On 22.02.2021 08:38, Craig Ringer wrote:
On Thu, 11 Feb 2021, 21:09 Daniil Zakhlystov,
<usernam...@yandex-team.ru <mailto:usernam...@yandex-team.ru>> wrote::
3. Chunked compression allows to compress only well compressible
messages and save the CPU cycles by not compressing the others
4. Chunked compression introduces some traffic overhead compared
to the permanent (1.2810G vs 1.2761G TX data on pg_restore of IMDB
database dump, according to results in my previous message)
5. From the protocol point of view, chunked compression seems a
little bit more flexible:
- we can inject some uncompressed messages at any time without
the need to decompress/compress the compressed data
- we can potentially switch the compression algorithm at any time
(but I think that this might be over-engineering)
Chunked compression also potentially makes it easier to handle non
blocking sockets, because you aren't worrying about yet another layer
of buffering within the compression stream. This is a real pain with
SSL, for example.
It simplifies protocol analysis.
It permits compression to be decided on the fly, heuristically, based
on message size and potential compressibility.
It could relatively easily be extended to compress a group of pending
small messages, e.g. by PQflush. That'd help mitigate the downsides
with small messages.
So while stream compression offers better compression ratios, I'm
inclined to suspect we'll want message level compression.

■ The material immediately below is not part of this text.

"HSE06-D3(BJ)": 0.62, "rev-vdW-DF2": 0.58, "RPBE": 0.15, "ωB97M-V": 0.59}, "agreement": "The slab's 4 methods with dispersion agree on the sign, and span 0.04 eV, or 7% of r²SCAN+rVV10's value. RPBE, without dispersion, has the same sign as r²SCAN+rVV10.", "zero_point_term_to_add_eV": {"r²SCAN+rVV10": -0.06}}], "notes": ["Where two minima follow each other on the path, the saddle between them wasn't located. They can differ in conformation or in bonding.", "No rate is given, since the barrier or the vibrations that were calculated don't support one."], "states": {"about": "All of these are r²SCAN+rVV10's, unless a key names another method. An atom's number is its place in the cell, and a bonded neighbour is any atom within about 1.3 times the sum of the covalent radii, which at a saddle can be a mere contact. Energies count from the surface before the step, with any arriving gas far away. An imaginary wavenumber is from DFT's curvature along a direction that the optimiser's model gave, so its size is a lower limit. Stiff vibrations are the harmonic ones above 1300 cm⁻¹, of the atoms around the reacting bonds alone. A slab's gap and edges are those of the whole thin slab at its k-points, surface states and underside included, so they aren't the material's own. Where a molecule has no bound empty level, its LUMO is a state of its box. The dipole is the whole cell's, and is positive where its positive end is on top.", "in_order": [{"state": "the surface before the step", "is": "a minimum", "lengths_Å": {"H109–O140": 1.93, "O106–H109": 0.98, "Hf112–O140": 2.03}, "stiff_vibrations_per_cm": [1479, 1492, 1498, 2981, 3051, 3069, 3498], "bonded_neighbours_Å": {"O106": "H109 0.98, Si82 1.62", "H109": "O106 0.98", "Hf112": "O105 1.99, O140 2.03, 10 C at 2.49 to 2.60", "O140": "C139 1.42, Hf112 2.03"}, "bader_charges_e": {"O106": -1.48, "H109": 0.64, "Hf112": 2.39, "O140": -1.24}, "gap_eV": {"r²SCAN+rVV10": 4.05, "HSE06-D3(BJ)": 4.87}, "band_edges_from_the_vacuum_eV": {"r²SCAN+rVV10": {"highest_filled": -5.4, "lowest_empty": -1.35}, "HSE06-D3(BJ)": {"highest_filled": -5.83, "lowest_empty": -0.96}}, "dipole_e_Å": 0.65}, {"state": "the arriving gas", "is": "a molecule of NH₃", "lengths_Å": {"N144–H145": 1.01}, "stiff_vibrations_per_cm": [1670, 1671, 3475, 3592, 3594], "bonded_neighbours_Å": {"N144": "H147 1.01, H145 1.01, H146 1.01", "H145": "N144 1.01"}, "bader_charges_e": {"N144": -1.05, "H145": 0.35}, "homo_lumo_gap_eV": {"r²SCAN+rVV10": 6.23, "HSE06-D3(BJ)": 6.76}}, {"state": "the adsorbed complex", "is": "a minimum off the path, the lowest that was found with the gas whole, which may lie at another site", "energy_eV": -0.51, "lengths_Å": {"N144–H145": 1.01, "N144–H102": 1.56, "H147–O140": 1.99}, "bonded_neighbours_Å": {"H102": "O98 1.05", "O140": "C139 1.39, Hf112 1.96", "N144": "H145 1.01, H146 1.02, H147 1.02", "H145": "N144 1.01", "H147": "N144 1.02"}, "bader_charges_e": {"H102": 0.63, "O140": -1.24, "N144": -1.12, "H145": 0.36, "H147": 0.43, "sum over the atoms from the gas": 0.08}, "gap_eV": {"r²SCAN+rVV10": 4.18, "HSE06-D3(BJ)": 4.89}, "dipole_e_Å": 0.65}, {"state": "the path's start", "is": "a minimum", "energy_eV": 0.09, "lengths_Å": {"Hf112–N144": 2.55, "H145–O106": 4.27, "H109–O140": 1.87, "N144–H145": 1.01, "O106–H109": 0.98, "Hf112–O140": 2.09}}, {"state": "saddle 1", "is": "a saddle", "energy_eV": 0.9, "lengths_Å": {"Hf112–N144": 2.34, "H145–O106": 2.08, "H109–O140": 1.11, "N144–H145": 1.03, "O106–H109": 1.32, "Hf112–O140": 2.87}, "angles_deg": {"H145–N144–Hf112": 110, "O140–Hf112–N144": 58, "N144–H145–O106": 153, "H109–O106–H145": 66, "O106–H109–O140": 169, "Hf112–O140–H109": 104}, "imaginary_wavenumber_per_cm": 57, "bonded_neighbours_Å": {"O106": "Si82 1.58", "H109": "O140 1.11", "Hf112": "O105 2.00, N144 2.34, 10 C at 2.44 to 2.65", "O140": "H109 1.11, C139 1.42", "N144": "H146 1.01, H147 1.01, H145 1.03, Hf112 2.34", "H145": "N144 1.03"}, "bader_charges_e": {"O106": -1.57, "H109": 0.64, "Hf112": 2.36, "O140": -1.2, "N144": -1.16, "H145": 0.46}, "gap_eV": {"r²SCAN+rVV10": 4.1, "HSE06-D3(BJ)": 4.9}, "dipole_e_Å": 1.33}, {"state": "intermediate 1", "is": "a minimum", "energy_eV": -0.05, "lengths_Å": {"Hf112–N144": 2.22, "H145–O106": 1.97, "H109–O140": 1.0, "N144–H145": 1.04, "O106–H109": 1.68, "Hf112–O140": 4.99}, "bonded_neighbours_Å": {"O106": "Si82 1.58", "H109": "O140 1.00", "Hf112": "O105 1.96, N144 2.22, 10 C at 2.46 to 2.58", "O140": "H109 1.00, C139 1.42", "N144": "H147 1.02, H146 1.03, H145 1.04, Hf112 2.22", "H145": "N144 1.04"}, "bader_charges_e": {"O106": -1.59, "H109": 0.64, "Hf112": 2.34, "O140": -1.21, "N144": -1.24, "H145": 0.47}, "gap_eV": {"r²SCAN+rVV10": 3.9, "HSE06-D3(BJ)": 4.74}, "dipole_e_Å": 1.07}, {"state": "intermediate 2", "is": "a minimum", "energy_eV": -0.01, "lengths_Å": {"Hf112–N144": 2.24, "H145–O106": 1.75, "H109–O140": 0.98, "N144–H145": 1.05, "O106–H109": 2.93, "Hf112–O140": 5.5}}, {"state": "saddle 2", "is": "a saddle", "energy_eV": 0.19, "lengths_Å": {"Hf112–N144": 2.17, "H145–O106": 1.15, "H109–O140": 0.97, "N144–H145": 1.39, "O106–H109": 3.31, "Hf112–O140": 5.54}, "angles_deg": {"H145–N144–Hf112": 134, "O140–Hf112–N144": 21, "N144–H145–O106": 169, "H109–O106–H145": 89, "O106–H109–O140": 101, "Hf112–O140–H109": 115}, "imaginary_wavenumber_per_cm": 448, "bonded_neighbours_Å": {"O106": "H145 1.15, Si82 1.59", "H109": "O140 0.97", "Hf112": "O105 1.98, N144 2.17, 10 C at 2.49 to 2.59", "O140": "H109 0.97, C139 1.43", "N144": "H147 1.02, H146 1.02, Hf112 2.17", "H145": "O106 1.15"}, "bader_charges_e": {"O106": -1.54, "H109": 0.61, "Hf112": 2.36, "O140": -1.17, "N144": -1.29, "H145": 0.6}, "gap_eV": {"r²SCAN+rVV10": 4.07, "HSE06-D3(BJ)": 4.9}, "dipole_e_Å": 0.76}, {"state": "the path's end", "is": "a minimum", "energy_eV": 0.17, "lengths_Å": {"Hf112–N144": 2.13, "H145–O106": 1.02, "H109–O140": 0.97, "N144–H145": 1.7, "O106–H109": 3.38, "Hf112–O140": 5.62}, "bonded_neighbours_Å": {"O106": "H145 1.02, Si82 1.61", "H109": "O140 0.97", "Hf112": "O105 1.99, N144 2.13, 10 C at 2.49 to 2.60", "O140": "H109 0.97, C139 1.43", "N144": "H147 1.02, H146 1.02, Hf112 2.13", "H145": "O106 1.02"}, "bader_charges_e": {"O106": -1.52, "H109": 0.61, "Hf112": 2.36, "O140": -1.17, "N144": -1.29, "H145": 0.64}, "gap_eV": {"r²SCAN+rVV10": 4.1, "HSE06-D3(BJ)": 4.89}, "dipole_e_Å": 0.62}, {"state": "the surface after the step", "is": "a minimum", "lengths_Å": {"Hf112–N144": 2.14, "H145–O106": 1.03, "N144–H145": 1.65}, "stiff_vibrations_per_cm": [1545, 2408, 3444, 3528], "bonded_neighbours_Å": {"O106": "H145 1.03, Si82 1.61", "Hf112": "O105 1.99, N144 2.14, 10 C at 2.48 to 2.60", "N144": "H147 1.02, H146 1.02, Hf112 2.14", "H145": "O106 1.03"}, "bader_charges_e": {"O106": -1.53, "Hf112": 2.35, "N144": -1.28, "H145": 0.63}, "gap_eV": {"r²SCAN+rVV10": 4.16, "HSE06-D3(BJ)": 4.98}, "band_edges_from_the_vacuum_eV": {"r²SCAN+rVV10": {"highest_filled": -5.43, "lowest_empty": -1.26}, "HSE06-D3(BJ)": {"highest_filled": -5.86, "lowest_empty": -0.88}}, "dipole_e_Å": 0.61}, {"state": "the leaving gas", "is": "a molecule of CH₄O", "lengths_Å": {"H109–O140": 0.96}, "stiff_vibrations_per_cm": [1376, 1475, 1495, 1508, 2989, 3037, 3113, 3832], "bonded_neighbours_Å": {"H109": "O140 0.96", "O140": "H109 0.96, C139 1.42"}, "bader_charges_e": {"H109": 0.56, "O140": -1.11}, "homo_lumo_gap_eV": {"r²SCAN+rVV10": 6.43, "HSE06-D3(BJ)": 7.07}}]}, "structures": {"about": "Positions in Å of the reacting groups and the atoms that hold them, with the vacuum along +z. The minima and saddles are r²SCAN+rVV10's.", "the path's start": "Si82 3.40 2.72 12.77; O106 3.13 2.04 14.21; H109 3.78 1.39 14.57; Hf112 6.50 -0.12 16.32; C139 3.29 -0.05 16.35; O140 4.53 0.08 15.68; H141 3.01 0.86 16.89; H142 3.30 -0.89 17.06; H143 2.50 -0.26 15.62; N144 5.15 0.72 18.31; H145 4.78 1.65 18.14; H146 4.36 0.13 18.55; H147 5.73 0.78 19.14", "saddle 1": "Si82 3.48 2.71 12.91; O106 3.30 2.13 14.37; H109 3.70 0.95 14.80; Hf112 6.65 0.43 16.23; C139 2.76 -0.25 16.08; O140 3.95 0.02 15.35; H141 2.61 0.43 16.93; H142 2.77 -1.28 16.45; H143 1.88 -0.15 15.43; N144 4.89 1.80 16.93; H145 4.42 2.22 16.12; H146 4.19 1.25 17.40; H147 5.16 2.56 17.56", "saddle 2": "Si82 3.39 2.73 12.81; O106 3.05 2.03 14.21; H109 0.54 -0.01 14.90; Hf112 6.42 -0.04 16.15; C139 0.08 -1.65 15.91; O140 1.01 -0.78 15.27; H141 -0.28 -1.21 16.84; H142 0.61 -2.57 16.14; H143 -0.77 -1.89 15.26; N144 4.36 0.45 15.68; H145 3.75 1.34 14.81; H146 3.95 -0.41 15.32; H147 3.81 0.67 16.51", "the path's end": "Si82 3.40 2.73 12.79; O106 3.04 2.05 14.21; H109 0.50 -0.06 14.90; Hf112 6.52 -0.10 16.18; C139 0.17 -1.71 15.94; O140 1.03 -0.79 15.25; H141 -0.18 -1.28 16.88; H142 0.77 -2.60 16.16; H143 -0.68 -2.01 15.32; N144 4.50 0.45 15.83; H145 3.69 1.44 14.71; H146 3.95 -0.37 15.61; H147 4.02 0.91 16.60"}, "notes_on_the_results": {"doubts": ["The path's start lies 0.59 eV above the adsorbed complex. No path up to it was converged, so a higher saddle may lie there.", "Another proposed path, which might be lower, came to nothing in DFT. The path has a hump, at which no saddle was found."]}, "run_times": ["search for the lowest product with the learned potential PET-MAD and D3(BJ), 2 runs (147 to 148 atoms): 600 to 984 s each on 16 vCPUs (AMD EPYC).", "first guesses at the step's saddles with the learned potential PET-MAD and D3(BJ), 2 runs (147 to 148 atoms): 516 to 779 s each on 16 vCPUs (AMD EPYC).", "relaxations with a learned potential, and not DFT, 3 runs (141 to 147 atoms): 22 to 59 s each on one shared H100.", "checks of the proposed structures with the learned potential PET-MAD and D3(BJ), 3 runs (147 to 148 atoms): 108 to 568 s each on 8 vCPUs (AMD EPYC).", "r²SCAN+rVV10 relaxation in our DFT code, with the learned potential PET-MAD choosing the steps, 17 runs (112 to 147 atoms): 32 to 399 s each on 16 vCPUs (AMD EPYC, Intel Xeon).", "r²SCAN+rVV10 single point in our DFT code, with a search for lower electronic states, 23 runs (112 to 147 atoms): 43 to 383 s each on 16 vCPUs (AMD EPYC, Intel Xeon).", "r²SCAN+rVV10 relaxation of a molecule in our DFT code, with the learned potential PET-MAD choosing the steps (36 atoms): 151 s on 16 vCPUs (AMD EPYC).", "r²SCAN+rVV10 single point of a molecule in our DFT code, with a search for lower electronic states (36 atoms): 60 s on 16 vCPUs (AMD EPYC).", "search for the step's paths with the learned potential PET-MAD and D3(BJ) (147 atoms): 8,226 s on 16 vCPUs (Intel Xeon).", "searches for saddles and their ends with a learned potential, and not DFT, 3 runs (147 atoms): 51 to 616 s each on one shared H100.", "turning groups about their bonds, with no energies: 3 s on 4 vCPUs (AMD EPYC).", "r²SCAN+rVV10 relaxation of a molecule in our DFT code, with the learned potential PET-MAD choosing the steps, 3 runs (4 to 6 atoms): 14 to 46 s each on 8 vCPUs (AMD EPYC, Intel Xeon).", "r²SCAN+rVV10 single point of a molecule in our DFT code, with a search for lower electronic states, 3 runs (4 to 6 atoms): 18 to 59 s each on 8 vCPUs (AMD EPYC, Intel Xeon).", "r²SCAN+rVV10 search for saddles and their ends in our DFT code, with the learned potential PET-MAD choosing the steps (147 atoms): 11,741 s on 16 vCPUs (Intel Xeon).", "rev-vdW-DF2 single point in our DFT code, with a search for lower electronic states, 3 runs (141 to 147 atoms): 66 to 195 s each on 16 vCPUs (AMD EPYC, Intel Xeon).", "RPBE single point in our DFT code, with a search for lower electronic states, 3 runs (141 to 147 atoms): 35 to 79 s each on 16 vCPUs (AMD EPYC, Intel Xeon).", "HSE06-D3(BJ) single point in our DFT code, with a search for lower electronic states, 2 runs (141 to 147 atoms): 403 to 704 s each on 16 vCPUs (Intel Xeon).", "ωB97M-V single point in our DFT code, with a search for lower electronic states, 2 runs (141 to 147 atoms): 1,020 to 1,060 s each on 16 vCPUs (Intel Xeon).", "rev-vdW-DF2 single point of a molecule in our DFT code, with a search for lower electronic states, 2 runs (4 to 6 atoms): 10 to 23 s each on 8 vCPUs (AMD EPYC, Intel Xeon).", "RPBE single point of a molecule in our DFT code, with a search for lower electronic states, 2 runs (4 to 6 atoms): 6 to 14 s each on 8 vCPUs (AMD EPYC, Intel Xeon).", "HSE06-D3(BJ) single point of a molecule in our DFT code, with a search for lower electronic states, 2 runs (4 to 6 atoms): 11 to 24 s each on 8 vCPUs (AMD EPYC, Intel Xeon).", "ωB97M-V single point of a molecule in our DFT code, with a search for lower electronic states, 2 runs (4 to 6 atoms): 31 to 50 s each on 8 vCPUs (AMD EPYC).", "HSE06-D3(BJ) single point in our DFT code, with a search for lower electronic states (143 atoms): 16 s on one H200.", "ωB97M-V single point in our DFT code, with a search for lower electronic states (143 atoms): 44 s on one H200.", "rev-vdW-DF2 single points on 5 structures in our DFT code, with a search for lower electronic states (147 atoms): 271 s on 16 vCPUs (AMD EPYC).", "RPBE single points on 5 structures in our DFT code, with a search for lower electronic states (147 atoms): 203 s on 16 vCPUs (AMD EPYC).", "HSE06-D3(BJ) single points on 5 structures in our DFT code, with a search for lower electronic states (147 atoms): 1,302 s on 16 vCPUs (AMD EPYC).", "ωB97M-V single points on 5 structures in our DFT code, with a search for lower electronic states (147 atoms): 6,364 s on 16 vCPUs (Intel Xeon).", "r²SCAN+rVV10 force constants by finite differences in our DFT code, 7 runs (141 to 147 atoms): 630 to 2,410 s each on 16 vCPUs (AMD EPYC, Intel Xeon).", "r²SCAN+rVV10 force constants by finite differences in our DFT code, 2 runs (4 to 6 atoms): 44 to 142 s each on 8 vCPUs (AMD EPYC, Intel Xeon)."]}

From my point of view there are several use cases where protocol
compression can be useful for:
1. Replication
2. Backup/dump
3. Bulk load (COPY)
4. Queries returning large objects (json, blobs,...)
All this cases are controlled by user or DBA, so them can make decision
whether to use compression or not.
Switching compression on the fly, use different algorithms in different
directions is not needed.
Yes, in all this scenarios data is mostly transferred in one direction.
So compression of small messages going in opposite direction is not
strictly needed.
But benchmarks shows that is has almost no influence on performance and
CPU usage.
So I suggest not to complicate protocol and implementation and implement
functionality which is present in most of other DBMSes.
There is no sense to try compression on workloads like pgbench and make
some conclusions based on it. From my point of view it is obvious misuse.
Compressing of each message idividually or chunked compression
significantly decrease compression ratio because typical size of message
is not large enough
and resetting compression state after processing each message (clearing
compression dictionary) adds too large overhead.